China is already investing in seaports in East Africa and has surveyed The Gambia for a deep-water seaport, similar to one built in Cameroon that cost nearly a billion dollars.
Experts accuse Chinese commercial infrastructural and resource development in East Africa of being symmetrical with an almost colonial-like political influence.
Over the past decade, the increase in trade between China and Africa has been stratospheric, rising from US$6.5 billion in 2004 to an estimated US$200 billion in 2013.
“The lion’s share of this trade entails the extraction of natural resources to China, and machinery, textiles, chemicals and electronic goods into Africa,” said Ross Anthony, Stellenbonch University. “Chinese mineral extraction, which adds little value to African economies, is off-set with massive infrastructure projects carried out primarily by Chinese state-owned enterprises.”
Ports being constructed in Tanzania and Kenya also serve Chinese security interest. The Gambia signed a military cooperation agreement with Russia this month and is likely to have one with China. The location of the West African nation on the Atlantic is strategic.

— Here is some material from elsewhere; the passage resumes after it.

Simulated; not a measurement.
{"formula": "Sc4Ni2Zn5", "space_group": "P2/m", "property": "orbital make-up of the electronic states", "method": {"name": "r²SCAN, with Löwdin's projections of the states", "program": "our DFT code", "known_error": "In our tests on 61 crystals, our DFT code and VASP agreed within 0.05 eV on a centre and 1 point on a share nine times in ten, but another choice of orbitals often changes a share by 10 to 60% of itself, and typically moves a centre by 0.1 eV, or by 0.3 for an early metal's d and 0.7 for a metal's p."}, "notes": ["Our DFT code projects the states on free atoms' orbitals, made orthogonal by Löwdin's method, and our own script averages over energy, so counts and shares are approximate.", "A shell's centre is the mean energy of the middle 80% of its filled states, over all its element's atoms, and its marks are the means around their 10% and 90% points. Its count includes its share of the bonds, so a formally empty shell has one too.", "In our tests against measurement (in arXiv:1505.05245 and arXiv:2007.11150), r²SCAN put the d states of Zn and Cd 1.6 to 3.2 eV too high.", "Energies are from the Fermi level, and states are counted down to −12 eV, or −17 for Sc 3d and Zn 3d. A shell may have gaps between its marks, so its centre is a mean and needn't be a level. Weight in a distant band can pull a mark far out, and the centre too.", "Densities of states are of both spins, and are converged to about 5%, except beside narrow peaks and in dips. Those at the Fermi level are averaged over about 0.1 eV, so beside a steep edge they take in its tail.", "The rest of the states lies in shells that aren't named, such as most elements' outer s, or in no orbital, as between the atoms. Most metals' empty p shells aren't projected on, so their neighbours' counts and shares take in part of that weight.", "The d shell of Sc is wide enough to take in part of the neighbours' states, so its weight in the filled states and at the Fermi level can be too high."], "values": {"filled_shells": {"Sc 3d": {"electrons_per_atom": 2.1, "centre_eV": -1.81, "lower_mark_eV": -4.5, "upper_mark_eV": -0.2}, "Ni 3d": {"electrons_per_atom": 8.9, "centre_eV": -2.18, "lower_mark_eV": -3.0, "upper_mark_eV": -1.3}, "Zn 3d": {"electrons_per_atom": 10.0, "centre_eV": -7.32, "lower_mark_eV": -7.7, "upper_mark_eV": -7.0}}, "states_at_the_fermi_level_per_eV_per_atom": 0.57, "mean_states_per_eV_per_atom_in_ranges_from_the_fermi_level": {"−1.5 to 0 eV": 0.59, "−0.3 to 0 eV": 0.6, "0 to 0.3 eV": 0.58, "0 to 1.5 eV": 0.72}, "shares_at_the_fermi_level_percent": {"Sc 3d": 54, "Ni 3d": 8, "Zn 3d": 1, "the rest": 36}, "states_at_the_fermi_level_per_eV_per_atom_of_its_element": {"Sc 3d": 0.86, "Ni 3d": 0.27, "Zn 3d": 0.009}}, "structure": {"cell": {"a": 6.708, "b": 3.167, "c": 8.785, "beta": 93.28}, "sites": [["Sc", "2m", 0.2573, 0, 0.5477], ["Sc", "2m", 0.3391, 0, 0.1376], ["Ni", "2n", 0.4391, 0.5, 0.3601], ["Zn", "1b", 0, 0.5, 0], ["Zn", "2n", 0.0601, 0.5, 0.3006], ["Zn", "2n", 0.296, 0.5, 0.8374]], "relaxed_in": "r²SCAN", "starting_structure": "a guess, made by putting other elements into a known structure and scaling its cell"}, "ground_state": {"method": "r²SCAN", "program": "our DFT code", "energy_above_hull_meV_per_atom": 77, "magnetic_order": "none"}, "notes_on_the_results": {"notes": ["Within 1.5 eV of the Fermi level the density of states, per eV and atom and averaged over about 0.1 eV, is highest (0.91) at +1.35 eV. Within 1.5 eV of the Fermi level it is lowest (0.46) at −1.40 eV."]}, "run_times": {"this_property": ["Our DFT code, r²SCAN single point with density of states (11 atoms, 264 k-points, 1,680-point k-mesh for the density of states): 42 s on 16 vCPUs (AMD EPYC)."]}}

Ana Cristina Alves of the South African Institute of International Affairs said China’s use of infrastructure-for-resources loans in Africa as a win–win economic cooperation tool and that offering generous loans for infrastructure in exchange for resource access, came into being largely as a default cooperation tool, inspired by China’s own domestic experience, its competitive advantages and Africa’s receptivity to this kind of barter deal.
The Gambia does not have abundant natural resources but it could serve China’s security interest in the Atlantic and allow more of its fishing trawlers to operate in its waters to have its seaport expanded.
The Gambia’s main development partner is withholding more than 30 million Euros in aid funds over its right record and said last week that it may assert sanctions if right condition deteriorates or abuses continue.
The Gambia’s efforts to turn to mainly Muslim nations and becoming the world’s newest Islamic nation yield little returns and is now turning to communist nations with the same rights issues like Russia and China to help boost its economy and stabilize its unserviceable international and domestic debts, which has reached 100 percent of its GDP.
The Gambia re-established diplomatic relations with China in March and China has already given scholarships to at least a dozen students from the West African nation and as the flagship of the start of their relationship, China will be opening a new world conference center in Banjul.
The Gambia has asked for financial help from China to address its growing youth migration problem. Many of the country’s youths are embarking on a death-defying journey across West Africa into the Sahara, where they cross the Mediterranean Sea into Europe.